The ``train`` and ``test`` elements are the most important: they contain
the raw rating data, split into a train and a test set. Each row
represents a user, and each column an item. Entries are ratings from 1
to 5.

Fitting models
--------------

Now let's train a BPR model and look at its accuracy.

We'll use two metrics of accuracy: precision@k and ROC AUC. Both are
ranking metrics: to compute them, we'll be constructing recommendation
lists for all of our users, and checking the ranking of known positive
movies.
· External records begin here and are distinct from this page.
Relaxed structures: MgRh4In3

One point defect at a time was put into MgRh4In3: In-on-Mg antisite; Rh vacancy; Mg-on-In antisite (site 1 of 2). The perfect cell has 32 atoms. Its lattice was held, and the atoms relaxed.

MgRh4In3 (I4/mmm), relaxed in PBEsol:
{"group": "I4/mmm", "cell": {"a": 4.472, "c": 12.64}, "sites": [["In", "2b", 0, 0, 0.5], ["In", "4e", 0, 0, 0.2476], ["Mg", "2a", 0, 0, 0], ["Rh", "8g", 0, 0.5, 0.125]]}

A neutral In-on-Mg antisite in MgRh4In3 (I4/mmm), 32-atom cell, relaxed in r2SCAN:
{"group": "I4/mmm", "cell": {"a": 6.352, "c": 25.391}, "sites": [["In", "2a", 0, 0, 0], ["In", "4c", 0, 0.5, 0], ["In", "4e", 0, 0, 0.1257], ["In", "4e", 0, 0, 0.25], ["In", "4e", 0, 0, 0.3759], ["In", "8g", 0, 0.5, 0.1268], ["Mg", "2b", 0, 0, 0.5], ["Mg", "4d", 0, 0.5, 0.25], ["Rh", "16m", 0.2494, 0.2494, 0.3122], ["Rh", "16m", 0.2495, 0.2495, 0.0626]]}

A neutral In-on-Mg antisite in MgRh4In3 (I4/mmm), 32-atom cell, relaxed in PBEsol:
{"group": "I4/mmm", "cell": {"a": 6.324, "c": 25.28}, "sites": [["In", "2a", 0, 0, 0], ["In", "4c", 0, 0.5, 0], ["In", "4e", 0, 0, 0.1257], ["In", "4e", 0, 0, 0.2499], ["In", "4e", 0, 0, 0.376], ["In", "8g", 0, 0.5, 0.1267], ["Mg", "2b", 0, 0, 0.5], ["Mg", "4d", 0, 0.5, 0.25], ["Rh", "16m", 0.2493, 0.2493, 0.3123], ["Rh", "16m", 0.2493, 0.2493, 0.0627]]}

A neutral Rh vacancy in MgRh4In3 (I4/mmm), 32-atom cell, relaxed in r2SCAN:
31
Lattice="-4.4912 4.4912 0 -4.4912 -4.4912 0 0 4.4912 12.6956" pbc="T T T"
Rh -4.491 -2.246 1.586
Rh -6.737 0 1.6
Rh -2.246 0 1.568
Rh -4.491 2.246 1.586
In -4.491 0 3.147
In -4.492 4.491 3.147
In -6.737 2.243 3.209
In -2.246 2.248 3.209
Rh -2.246 0 4.745
Rh -4.491 -2.246 4.796
Rh -6.737 0 4.772
Rh -4.491 2.246 4.796
Mg -2.246 2.239 6.349
Mg -6.737 2.252 6.349
In -4.459 0 6.369
In -4.523 4.491 6.369
Rh -4.491 2.246 7.942
Rh -2.246 4.491 7.938
Rh -4.491 6.737 7.942
In -4.476 0 9.537
In -2.246 2.212 9.474
In -6.737 2.28 9.474
In -4.507 4.491 9.537
Rh -4.491 2.246 11.083
Rh -6.737 4.491 11.108
Rh -2.246 4.491 11.104
Rh -4.491 6.737 11.083
In -6.737 2.245 12.691
In -2.246 2.246 12.691
Mg -4.49 4.491 12.691
Mg -0.002 4.491 12.691

A neutral Rh vacancy in MgRh4In3 (I4/mmm), 32-atom cell, relaxed in PBEsol:
31
Lattice="-4.472 4.472 0 -4.472 -4.472 0 0 4.472 12.6401" pbc="T T T"
Rh -4.472 -2.236 1.58
Rh -6.708 0 1.592
Rh -2.236 0 1.566
Rh -4.472 2.236 1.58
In -4.474 0 3.135
In -4.47 4.472 3.135
In -6.708 2.231 3.195
In -2.236 2.241 3.195
Rh -2.236 0 4.713
Rh -4.472 -2.236 4.775
Rh -6.708 0 4.756
Rh -4.472 2.236 4.775
In -4.437 0 6.344
Mg -2.236 2.218 6.329
Mg -6.708 2.254 6.329
In -4.507 4.472 6.344
Rh -4.472 2.236 7.908
Rh -2.236 4.472 7.906
Rh -4.472 6.708 7.908
In -2.236 2.197 9.43
In -6.708 2.274 9.43
In -4.451 0 9.49
In -4.493 4.472 9.49
Rh -4.472 2.236 11.031
Rh -2.236 4.472 11.048
Rh -4.472 6.708 11.031
Rh -6.708 4.472 11.067
In -2.236 2.239 12.634
Mg -4.468 4.472 12.634
Mg -0.004 4.472 12.634
In -2.236 6.705 12.634

A neutral Mg-on-In antisite (site 1 of 2) in MgRh4In3 (I4/mmm), 32-atom cell, relaxed in r2SCAN:
{"group": "I4/mmm", "cell": {"a": 6.352, "c": 25.391}, "sites": [["In", "2b", 0, 0, 0.5], ["In", "4d", 0, 0.5, 0.25], ["In", "4e", 0, 0, 0.1243], ["In", "4e", 0, 0, 0.3741], ["In", "8g", 0, 0.5, 0.1232], ["Mg", "2a", 0, 0, 0], ["Mg", "4c", 0, 0.5, 0], ["Mg", "4e", 0, 0, 0.25], ["Rh", "16m", 0.2494, 0.2494, 0.1873], ["Rh", "16m", 0.2499, 0.2499, 0.438]]}

A neutral Mg-on-In antisite (site 1 of 2) in MgRh4In3 (I4/mmm), 32-atom cell, relaxed in PBEsol:
{"group": "I4/mmm", "cell": {"a": 6.324, "c": 25.28}, "sites": [["In", "2b", 0, 0, 0.5], ["In", "4d", 0, 0.5, 0.25], ["In", "4e", 0, 0, 0.1243], ["In", "4e", 0, 0, 0.3741], ["In", "8g", 0, 0.5, 0.1233], ["Mg", "2a", 0, 0, 0], ["Mg", "4c", 0, 0.5, 0], ["Mg", "4e", 0, 0, 0.25], ["Rh", "16m", 0.2493, 0.2493, 0.1873], ["Rh", "16m", 0.2497, 0.2497, 0.4379]]}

For precision at k we'll be looking at whether they are within
the first k results on the list; for AUC, we'll be calculating the
probability that any known positive is higher on the list than a random
negative example.

.. code:: python

    from lightfm import LightFM
    from lightfm.evaluation import precision_at_k
    from lightfm.evaluation import auc_score
    
    model = LightFM(learning_rate=0.05, loss='bpr')
    model.fit(train, epochs=10)
    
    train_precision = precision_at_k(model, train, k=10).mean()
    test_precision = precision_at_k(model, test, k=10).mean()
    
    train_auc = auc_score(model, train).mean()
    test_auc = auc_score(model, test).mean()
    
    print('Precision: train %.2f, test %.2f.' % (train_precision, test_precision))
    print('AUC: train %.2f, test %.2f.' % (train_auc, test_auc))


.. parsed-literal::

    Precision: train 0.59, test 0.10.
    AUC: train 0.90, test 0.86.


The WARP model, on the other hand, optimises for precision@k---we should
expect its performance to be better on precision.

.. code:: python

    model = LightFM(learning_rate=0.05, loss='warp')
    
    model.fit_partial(train, epochs=10)
    
    train_precision = precision_at_k(model, train, k=10).mean()
    test_precision = precision_at_k(model, test, k=10).mean()
    
    train_auc = auc_score(model, train).mean()
    test_auc = auc_score(model, test).mean()
    
    print('Precision: train %.2f, test %.2f.' % (train_precision, test_precision))
    print('AUC: train %.2f, test %.2f.' % (train_auc, test_auc))


.. parsed-literal::

    Precision: train 0.61, test 0.11.
    AUC: train 0.93, test 0.90.


And that is exactly what we see: we get slightly higher precision@10
(but the AUC metric is also improved).